OAKMONT, Pa. -- Dustin Johnson didn't just win the U.S. Open on Sunday. He didn't just vanquish so many previous major championship failures to claim the biggest highlight of his career.
He saved golf from itself.
Really. What he did was that important.
The USGA, with its catchy "For the Good of the Game" slogan, did everything in its blundering power to condemn that narrative. On a day that should be celebrated as one of golf's crowning glories, the national governing body nearly caused unfathomable damage to its own product.
It all started on the fifth hole. Johnson was standing over a 6-foot par putt when he noticed his ball move slightly. He called over a rules official and explained that he didn't cause the movement. Lee Westwood, his playing partner, concurred. The official left. Johnson holed his putt. The round continued.
Until the 12th hole, that is. Then Jeff Hall, the USGA's managing director of rules and competitions, informed Johnson that he was being subjected to video replay for an infraction of Rule 18-2b, for causing the ball to move after grounding his club.
Instead of the focus being on the dramatic conclusion to the year's second major championship, the USGA had stolen its own show. The immediate takeaway was that officials didn't trust Johnson's self-assessment. In a game of honor, in which players call penalties on themselves, this is a grave accusation.
As if that weren't shortsighted enough, officials waited seven holes to clue in the tournament leader. It was a double debacle, if you will, and one that didn't go unnoticed by Johnson's peers.
Rory McIlroy took to social media to call it "ridiculous." Tiger Woods insisted it was a "farce." Jordan Spieth deemed it a "joke."
They weren't alone. You'd be hard-pressed to find a PGA Tour member with a Twitter account who didn't voice his disbelief with how the situation was being handled.
But here's the thing: It could've been so much worse. For the USGA, for the game of golf, for everyone.

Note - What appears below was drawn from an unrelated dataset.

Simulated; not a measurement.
{"material": "amorphous Hf₀.₇Ga₀.₃O₁.₅₉N₀.₁₈ on GaN", "family": "amorphous insulators on GaN and silicon carbide", "design": {"channel": "GaN", "host": "Hf", "guest": "Ga", "share": 0.3, "nitrogen": 0.1}, "what": "one periodic stack of amorphous Hf₀.₇Ga₀.₃O₁.₅₉N₀.₁₈ and GaN(0001), with two interfaces", "formula": "Ga132Hf28H18N128O71", "method": "Quenched from the melt with the learned potential PET-MAD, and partly relaxed in r²SCAN with the channel's inner planes held. The barriers use this stack's line-up, HSE06 edges for the channel, and dielectric-dependent PBE0 edges for the vibrating glass. The channel is two mirrored halves, whose backs are capped with hydrogen and face each other across a gap.", "check_against_measurements": {"summary": "Barriers for holes were compared with 18 photoemission values from three groups, mostly of simple oxides on GaN. A change of insulator within one group's values was 0.63 eV off, against 1.03 eV for predicting no change, but among the metal oxides alone it was hardly better than predicting no change. Barriers for electrons failed the same check (1.6 eV off, no better than no change), and oxynitrides, the interface's own dipole and the other properties are unchecked.", "properties": {"barrier for holes": {"bar": "missed, with an error in a change of 0.63 eV, where 0.5 was allowed and predicting no change gives 1.03", "least_change_taken_as_resolved": "0.65 eV"}}, "failed": {"barrier for electrons": "an error in a change of 1.63 eV, against a bar of 0.50 and 1.60 for predicting no change"}}, "known_limit": "Against 12 measured cases on GaN and SiC, ten of this method's conduction edges were within about 0.8 eV, as often high as low. MgO's was about 3 eV too low, and that of an oxide of Al and Ti 1.5 eV too high. So a change in the barrier for electrons between insulators was no better than predicting none.", "caveats": ["By our own rule, a cell is partly crystallised if its cations' strongest Bragg peak is over half a perfect crystal's. Glassy ones have 0.15 to 0.4 of it, and some lie between.", "The hybrid's gaps of these glasses can miss those of real films by about 2 eV either way. Silica's is 9.9 eV against a measured 8.9 (Afanas'ev and Stesmans, 2000), and 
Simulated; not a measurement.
{"formula": "ScNi2B", "space_group": "P6_222", "property": "relaxed structure and formation energy", "method": {"name": "r²SCAN", "program": "dft", "known_error": "On alloys and other crystals with few anions or none in our tests, it missed measured formation enthalpies by 0.05 eV per atom and volumes by 1.5% on average. Its competing phases and elements may have used any of our builds. Put on one zero, their energies agreed within 0.13 meV per atom in nine of ten, but about one magnetic run in fifty ended in another state."}, "notes": ["A learned potential took the relaxation's first steps, and DFT finished it. No distortion of lower symmetry was looked for, except any that an order of spins or orbitals brings, so the crystal may be unstable against one.", "The hull is built from a list of measured and predicted phases of these elements, in the same method. Most of those were relaxed by a learned potential and then loosely by DFT, which in a few left the potential's cell as it was.", "In our tests the cohesive energies of 22 transition metals missed by 0.4 eV per atom on average, and a compound carries its elements' errors in proportion.", "The formation energy is relative to hcp Sc (ferromagnetic in r²SCAN, unlike the real metal; the moments lower that metal by about 40 meV per Sc atom), ferromagnetic fcc Ni and α-rhombohedral B.", "Our list of phases has no other structure of this formula, so none was compared."], "caution": "Some of these results are doubtful; see the notes after them.", "values": {"formation_energy_eV_per_atom": -0.564, "energy_above_hull_meV_per_atom": 32, "cohesive_energy_eV_per_atom": 5.45, "band_gap_eV": 0.0, "states_at_fermi_level_per_eV_per_atom": 0.19, "unenhanced_sommerfeld_coefficient_mJ_per_K2_per_mol_of_atoms": 0.44, "density_g_per_cm3": 5.97, "volume_Å3_per_atom": 12.04, "magnetic_order": "none", "dimensions_of_bonding": 3, "is_polar": false, "nearest_neighbours_Å": {"Ni–B": 1.92, "Sc–B": 2.7}, "neighbours": {"Sc": "4 B at 2.70 Å, 10 Ni (4 at 2.70, 4 at 2.81 and 2 at 3.00 Å) and 4 Sc at 3.39 Å", "Ni": "2 B at 1.92 Å (124° apart), 3 Ni (1 at 2.40 and 2 at 2.65 Å) and 5 Sc (2 at 2.70, 2 at 2.81 and 1 at 3.00 Å)", "B": "4 Ni at 1.92 Å and 4 Sc at 2.70 Å [BNi₄Sc₄ triangular dodecahedron]"}, "lowest_mixture_of_other_formulas": [{"formula": "Sc3Ni7B2", "space_group": "P6_3/mmc", "share_of_atoms": 0.75, "formation_energy_eV_per_atom": -0.551, "structure_is_by_analogy": true}, {"formula": "ScB2", "space_group": "P6/mmm", "share_of_atoms": 0.159, "formation_energy_eV_per_atom": -0.903, "structure_is_from": "the Materials Project"}, {"formula": "Sc3Ni20B6", "space_group": "Fm-3m", "share_of_atoms": 0.091, "formation_energy_eV_per_atom": -0.429, "structure_is_from": "the Materials Project"}], "energy_above_that_mixture_meV_per_atom": 32}, "structure": {"cell": {"a": 4.847, "c": 7.1}, "sites": [["Sc", "3c", 0.5, 0, 0], ["Ni", "6i", 0.1428, 0.2856, 0], ["B", "3d", 0.5, 0, 0.5]], "relaxed_in": "r²SCAN", "before_relaxation": {"source": "a calculated one from the Alexandria database", "space_group": "P6_222", "cell": {"a": 4.884, "c": 7.159}, "sites": [["Sc", "3c", 0.5, 0, 0], ["Ni", "6i", 0.1433, 0.2866, 0], ["B", "3d", 0.5, 0, 0.5]]}}, "notes_on_the_results": {"notes": ["The states at the Fermi level are averaged over about 0.1 eV. Its bands overlap so little that this average may be what gives it most of them, so they and the Sommerfeld coefficient are only rough.", "The relaxed crystal is itself among the listed phases, one from Alexandria.", "No lower state came from starting with parallel spins.", "It has no gap, as the valence and conduction bands overlap, by at least 0.20 eV.", "Its bands, in r²SCAN, touch or overlap only slightly, and that functional can close a real gap."]}, "run_times": {"relaxation_and_ground_state": ["The learned potential PET-OMat, first guess at the structure, which DFT may not use (12 atoms): 8 s on 4 vCPUs (AMD EPYC).", "r²SCAN single point, 5 runs (12 atoms): from 10 s (320 k-points, light settings) to 26 s (320 k-points, spin-polarised, light settings) on 4 vCPUs (AMD EPYC), summing to 89 s.", "r²SCAN relaxation (12 atoms, 384 k-points, 4 steps): 10 s on 16 vCPUs (AMD EPYC).", "r²SCAN single point with band energies, 2 runs (12 atoms, 384 k-points): 13 s (bands at 152 k-points) and 28 s (bands at 406 k-points) on 16 vCPUs (AMD EPYC).", "r²SCAN single point with band energies (12 atoms, 384 k-points, bands at 44 k-points): 22 s on 4 vCPUs (AMD EPYC).", "Together these used 22 vCPU-minutes."]}}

Starting on that 12th hole, once he knew he was being -- and this really is the proper term for it -- investigated for his potential violation, Johnson posted just one bogey, five nervy pars and a brilliant birdie on the final hole.

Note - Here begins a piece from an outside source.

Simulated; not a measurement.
{"series": "Thermal ALD on IrSi(011) with Si2H6", "what_changes": "the metal's precursor", "about": "These values are gathered from the members' own records, and the series may have further members that aren't given here. A pair of members is compared in the methods that have both. The methods disagree on it if two put it in opposite orders, each by more than any stated margin, and it's otherwise too close to tell if one is within that margin. Signs are counted likewise. A percentage is null where the mean size is within the margin. Agreement between methods doesn't show that they're right.", "quantities": [{"quantity": "the lowest temperature at which the film grows, limited or not, in K", "methods_and_checks": ["Our own mean-field simulations of thermal ALD on one face of the film, every 25 °C from 50 to 650 °C, with rate constants from plane-wave DFT: rev-vdW-DF2's structures and vibrations, and each functional's single points. Doses are 10 Pa of the precursor for 2 s and 100 Pa of each co-reactant for 10 s. optB88-vdW is close kin to rev-vdW-DF2, and RPBE has no dispersion, which can give a molecule a false barrier to landing. The model has only the film's own surface and buries free carbon only where a quantity says so, so it can miss the decomposition that ends a real window. It assumes that by-products never return, so that an uphill cycle can run, that a dose of Si or B limits itself, and that just one layer of a compound film can react in a cycle, and mixes freely. It also assumes that H and a co-reactant's own species don't crowd the precursor's, though in DFT's layers they do. Many windows rest on that, so a note gives rev-vdW-DF2's value with shared crowding where it differs. Each cycle has its own list of steps, whose choice can change a carbon-bearing precursor's growth hundreds of times, and decide whether there is any. A full layer can jam, since a step's products need their whole size in it, which can give a false lack of growth. Growth can be very sensitive to those sizes: making one residue 7% smaller cut one cycle's a hundredfold, and giving fragments that differ only in H their own sizes, in place of one, moved some onsets by over 200 K, in several functionals alike. Growth counts as the film's where it's near its composition, the precursor doesn't go on depositing with its residues, and no one foreign solid stays favoured, with over one atom a nm² of its foreign elements on the face, through all the doses (in unlimited growth, the precursor's). One usually is after some dose, so a real film may be impure. All four functionals put every checked deposition from a halide, a carbonyl or RuO4 too far uphill, by about half of its enthalpy's mean size, so a lack of growth, or etching, may be false even where they agree. This model missed our pass mark against published processes (70% of each outcome right, and temperatures within 50 K, better than guessing their median and 75% in order). So did an earlier version, whose cases guided its changes. It ran at its own doses, on flat faces, and is fitted to no case, but wasn't built blind to any. Growth counted, self-limited or not, at any temperature that the paper tried, unless one foreign solid stayed favoured. The figures are rev-vdW-DF2's. Its new cases are too few for a pass. Of 6 processes that grew the metal, it grew it in 3, but all of those are just old cases with one more dose. In 6 that grew an oxide or a nitride, it grew no metal, but nothing else either. For 7 precursors, its temperatures of decomposition were a mean 226 K from the published ones (43% of the absolute temperature; +162 K with its sign), or 123 K (24%; +37 K) if their carbon can become graphite, against 85 K for guessing their median. Many of the published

When he walked off that 18th green, he had completed 72 holes in 275 total strokes for what appeared to be a 4-stroke victory. Not long after, the USGA added one more stroke to his total.
"There's no way that I feel like I caused that ball to move," Johnson said afterward. "But at the end of the day, it's ultimately up to the USGA to make the final decision, and just fortunately, it didn't affect the outcome."

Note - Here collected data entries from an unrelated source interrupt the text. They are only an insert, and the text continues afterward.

0.5824, 0.8961, 0.8783], ["O", 0.7321, 0.1391, 0.8183], ["O", 0.2219, 0.0476, 0.8484], ["Zr", 0.1491, 0.6845, 0.934], ["O", 0.9713, 0.6109, 0.7815], ["Zr", 0.0696, 0.5041, 0.8713], ["O", 0.6499, 0.3244, 0.6514], ["O", 0.3975, 0.863, 0.712], ["O", 0.0082, 0.0166, 0.655], ["O", 0.9068, 0.466, 0.7226], ["Zr", 0.0579, 0.2333, 0.7418], ["O", 0.6468, 0.9113, 0.7868], ["Zr", 0.9441, 0.9017, 0.738], ["O", 0.6661, 0.8372, 0.6545], ["Zr", 0.8431, 0.0233, 0.936], ["O", 0.9317, 0.5561, 0.8425], ["O", 0.3538, 0.3372, 0.8465], ["O", 0.3566, 0.1763, 0.6493], ["O", 0.66, 0.2597, 0.7031], ["O", 0.7115, 0.0919, 0.9188], ["Y", 0.2108, 0.3939, 0.8162], ["O", 0.3235, 0.326, 0.7035], ["Y", 0.7015, 0.1334, 0.87], ["O", 0.4092, 0.8125, 0.8123], ["Y", 0.0882, 0.1533, 0.8669], ["N", 0.0157, 0.7663, 0.7278], ["O", 0.0233, 0.6656, 0.8994], ["Zr", 0.2103, 0.7551, 0.7977], ["N", 0.6448, 0.5597, 0.8913], ["Zr", 0.0854, 0.521, 0.7525], ["O", 0.7107, 0.5848, 0.8168], ["O", 0.7992, 0.6568, 0.959], ["Y", 0.5079, 0.8552, 0.9263], ["Zr", 0.4875, 0.1446, 0.6772], ["O", 0.4956, 0.6863, 0.7599], ["O", 0.8086, 0.84, 0.7029], ["Zr", 0.8049, 0.455, 0.6793], ["Zr", 0.4555, 0.5169, 0.8725], ["O", 0.054, 0.3342, 0.8526], ["O", 0.4505, 0.1869, 0.8064], ["N", 0.9256, 0.7935, 0.8612], ["N", 0.306, 0.0513, 0.6992], ["O", 0.6348, 0.3481, 0.8451], ["Zr", 0.5417, 0.8723, 0.7427], ["O", 0.0347, 0.0886, 0.7091], ["O", 0.0047, 0.1489, 0.9114], ["O", 0.3424, 0.1687, 0.9592], ["O", 0.8113, 0.8503, 0.8165], ["O", 0.7077, 0.5411, 0.708], ["Zr", 0.661, 0.6543, 0.9327], ["Zr", 0.8538, 0.0524, 0.8078], ["O", 0.8783, 0.1896, 0.7143], ["O", 0.0049, 0.0188, 0.9604], ["O", 0.1538, 0.0204, 0.7511], ["O", 0.2847, 0.5648, 0.8603], ["Zr", 0.6156, 0.7033, 0.7976], ["Zr", 0.2048, 0.1493, 0.6802], ["O", 0.8791, 0.1929, 0.9627], ["O", 0.9983, 0.5185, 0.9613], ["O", 0.6667, 0.8413, 0.9589]]}, "definitions": "The barrier for holes is the channel's valence edge less the insulator's, and that for electrons is the insulator's conduction edge less the channel's. By our own rule, the glass's valence edge passes over one filled level for every 20 anions, which in oxides usually puts it 0.2 to 0.7 eV under the highest, and with nitrogen can put it further. Its conduction edge passes over up to as many empty levels that are spread over fewer than ten atoms.", "run_times": ["r²SCAN and HSE06 on the channel's crystal (4 atoms): 11 s on 16 vCPUs (Intel Xeon).", "melt, quench and vibrations of the glass with PET-MAD, 6 runs (98 atoms): 2,125 to 4,148 s each on 4 vCPUs (AMD EPYC).", "r²SCAN relaxation of the glass in the DFT code, 6 runs (98 atoms): 139 to 574 s each on 16 vCPUs (Intel Xeon).", "levels of the glass in the DFT code, once with HSE06 and twice with dielectric-dependent PBE0, 6 runs (98 atoms): 274 to 1,052 s each on 16 vCPUs (Intel Xeon).", "melt and quench of the insulator on the channel with PET-MAD, 10 runs (289 atoms): 1,428 to 4,522 s each on 16 vCPUs (AMD EPYC).", "r²SCAN relaxation of the stack in the DFT code, 10 runs (379 atoms): 509 to 1,255 s each on 16 vCPUs (Intel Xeon)."]}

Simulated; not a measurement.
{"formula": "Sc8GaC4", "space_group": "I4/m", "property": "a calculation that gave no result", "of": {"calculation": "magnetocrystalline anisotropy", "settings": {"functional": "r2SCAN", "self-consistent": false}}, "method": {"name": "magnetocrystalline anisotropy, for the crystal as relaxed in r²SCAN", "program": "dft"}, "caution": "The crystal's structure or ground state is in some doubt; see the notes after the results.", "structure": {"cell": {"a": 11.43, "c": 3.392}, "sites": [["Sc", "8h", 0.0442, 0.3411, 0], ["Sc", "8h", 0.3132, 0.3522, 0], ["Ga", "2a", 0, 0, 0], ["C", "8h", 0.1533, 0.6759, 0]], "relaxed_in": "r²SCAN", "starting_structure": "a calculated one from the Alexandria database"}, "ground_state": {"method": "r²SCAN", "program": "dft", "energy_above_hull_meV_per_atom": 110, "magnetic_order": "ferromagnetic"}, "notes_on_the_results": {"notes": ["The anisotropy is not settled, since the spins' response to spin–orbit coupling could not be solved.", "The remaining notes are on the crystal's structure and ground state.", "DFT often gives a metal weak moments that the real one lacks, so this one's may not be real."]}, "run_times": {"this_calculation": ["r²SCAN single point with force-theorem magnetic anisotropy, stopped by an error (13 atoms, 192 k-points, spin-polarised): 30 s on 16 vCPUs (AMD EPYC)."]}}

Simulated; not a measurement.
{"formula": "WTeO6", "space_group": "R-3", "property": "surface energy and band edges", "of": {"face": "(1 0 -1 1)", "termination": "half a plane of Te, with O at 0.61 Å beneath it as cut"}, "method": {"name": "r²SCAN on a slab, with HSE06 for the band edges that are marked so", "program": "dft", "known_error": "In our tests on ten faces, ionisation energies were on average 0.4 eV off in HSE06 and 0.8 in r²SCAN, and up to 1.1 and 1.7 too low (MgO), and seven faces' affinities 0.3 and 0.4 eV off on average, and up to 0.9 and 1.2; the surface energy is untested."}, "notes": ["The band edges are the crystal's own, and leave out the face's states in the gap.", "The cut leaves half of one plane on each side, and a face that ends in a whole plane can have very different values.", "The cut breaks 12.8 Te–O (1.90 Å) bonds per nm², for the two new faces together.", "The slab is bare and stoichiometric. A learned potential (PET-OMat) chose its cut and starting positions, from which r²SCAN relaxed it, with its middle held. A reconstruction may have been missed.", "The values leave out spin–orbit coupling.", "The remaining notes are on the crystal's structure and ground state.", "The gap in r²SCAN is typically 20 to 30% too narrow, by our tests."], "caution": "Some of these results are doubtful; see the notes after them.", "structure": {"cell": {"a": 5.069, "c": 13.114}, "sites": [["W", "3a", 0, 0, 0], ["Te", "3b", 0, 0, 0.5], ["O", "18f", 0.0003, 0.3964, 0.2504]], "relaxed_in": "r²SCAN", "starting_structure": "a calculated one from the Alexandria database", "slab": {"atoms": 80, "thickness_A": 20.8, "surface_cell": {"a": 5.26, "b": 8.89, "gamma": 92.4}}}, "values": {"surface_energy_J_per_m2": 1.02, "ionisation_energy_eV": 7.26, "electron_affinity_eV": 4.84, "ionisation_energy_hse06_eV": 8.06, "electron_affinity_hse06_eV": 4.67, "gap_at_face_eV": 1.56, "filled_surface_states_above_valence_top_eV": 0.87, "tensile_surface_stress_averaged_over_directions_N_per_m": -1.3, "outer_atoms_move_out_from_slab_middle_A": {"Te": -0.34}}, "ground_state": {"method": "r²SCAN", "program": "dft", "energy_above_hull_meV_per_atom": 22, "magnetic_order": "none"}, "notes_on_the_results": {"notes": ["Relaxing forms new O–O bonds of 1.48 Å.", "It moves O atoms by up to 1.1 Å, so the values are of a face that has rearranged, and may no longer end as it was cut."]}, "run_times": {"this_property": ["The learned potential PET-OMat, first guess at the structure, which DFT may not use (8 atoms): 8 s on 4 vCPUs (AMD EPYC).", "The learned potential PET-OMat, screening and relaxations of candidate slabs, 3 runs (at most 128 atoms): from 77 s (1 face) to 12 min (13 faces) on 16 vCPUs, summing to 15 min.", "r²SCAN relaxation in a fixed cell, 6 runs (cell with vacuum): from 20 s (24 atoms, 16 k-points, 9 steps) to 94 s (88 atoms, 8 k-points, 8 steps) on 16 vCPUs, summing to 4.7 min.", "r²SCAN single point, 7 runs (cell with vacuum): from 12 s (56 atoms, 3 k-points) to 65 s (48 atoms, 12 k-points) on 16 vCPUs (Intel Xeon), summing to 3.5 min.", "r²SCAN single point, 5 runs: from 6 s (8 atoms, 112 k-points) to 22 s (24 atoms, 16 k-points, cell with vacuum) on 4 vCPUs (Intel Xeon), summing to 71 s.", "r²SCAN single point with band energies, 3 runs (cell with vacuum): from 42 s (40 atoms, 16 k-points, bands at 38 k-points) to 2.1 min (88 atoms, 8 k-points, bands at 22 k-points) on 16 vCPUs (Intel Xeon), summing to 4.2 min.", "r²SCAN single point with band energies, 2 runs (8 atoms, bands at 1 k-point): 5 s (98 k-points) and 5 s (4×4×4 k-mesh) on 4 vCPUs (Intel Xeon).", "HSE06 single point with band energies (8 atoms, 98 k-points, bands at 1 k-point): 14 s on 16 vCPUs (Intel Xeon).", "HSE06 single point, 3 runs (cell with vacuum): from 15 s (24 atoms, 9 k-points) to 66 s (56 atoms, 3 k-points) on 16 vCPUs, summing to 2.0 min.", "Together these used 8.1 vCPU-hours.", "These runs were for 3 cuts of its faces together."]}}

Therein lies the biggest save in a week filled with them -- and the biggest save of Johnson's career.
Here's where we can play the hypothetical game. What if Johnson hadn't played such rock-solid golf down the stretch of the tournament? What if Shane Lowry or Scott Piercy had made a few more putts on the final holes? What if Johnson had led by only a single stroke when he walked off that final green, with the USGA's decision effectively forcing him into an 18-hole Monday playoff? What if, even worse, he finished tied, with the decision causing yet another heartbreaking major loss in a career that has already seen too many?
If any of those things had happened, an unseemly day for the USGA would have become much bigger. It would have been a black eye on the game itself, the kind of fiasco that makes golf look absurd, as if it's making up the rules as we go along.
Instead, the USGA's quadruple-bogey affected only itself.
The beauty of the U.S. Open isn't just that it's the world's most democratic golf tournament, as fictional character Roy McAvoy said. Nor is it that it's the most difficult, annually tugging on the frayed nerves of its competitors for four grueling rounds.
No, much of the inherent beauty is that it's played on one of the game's greatest stages. Contesting the final round on Father's Day offers generations of families the opportunity to enjoy the proceedings together. For a large part of Sunday afternoon, the USGA spoiled that enjoyment, after it left the leader in limbo and left every observer wondering why the situation hadn't been rectified immediately.
Not long after he clinched what was deemed only a 3-stroke triumph after his penalty, Johnson was asked more questions about the ruling than about finally achieving this long-elusive pinnacle.
"I don't even understand the rule, but I got a penalty," he said. "It didn't matter at the end of the day."
It didn't matter -- and yet, it did. It mattered that the USGA made an error in judgment. It mattered that golf looked silly because of it. It mattered that a game so desperate for new, young faces was inexplicably turning them off due to poor procedural process.
In the end, it mattered that the eventual champion didn't allow himself to succumb to what would have been a dark day for the game.
In that respect, Dustin Johnson saved golf from itself.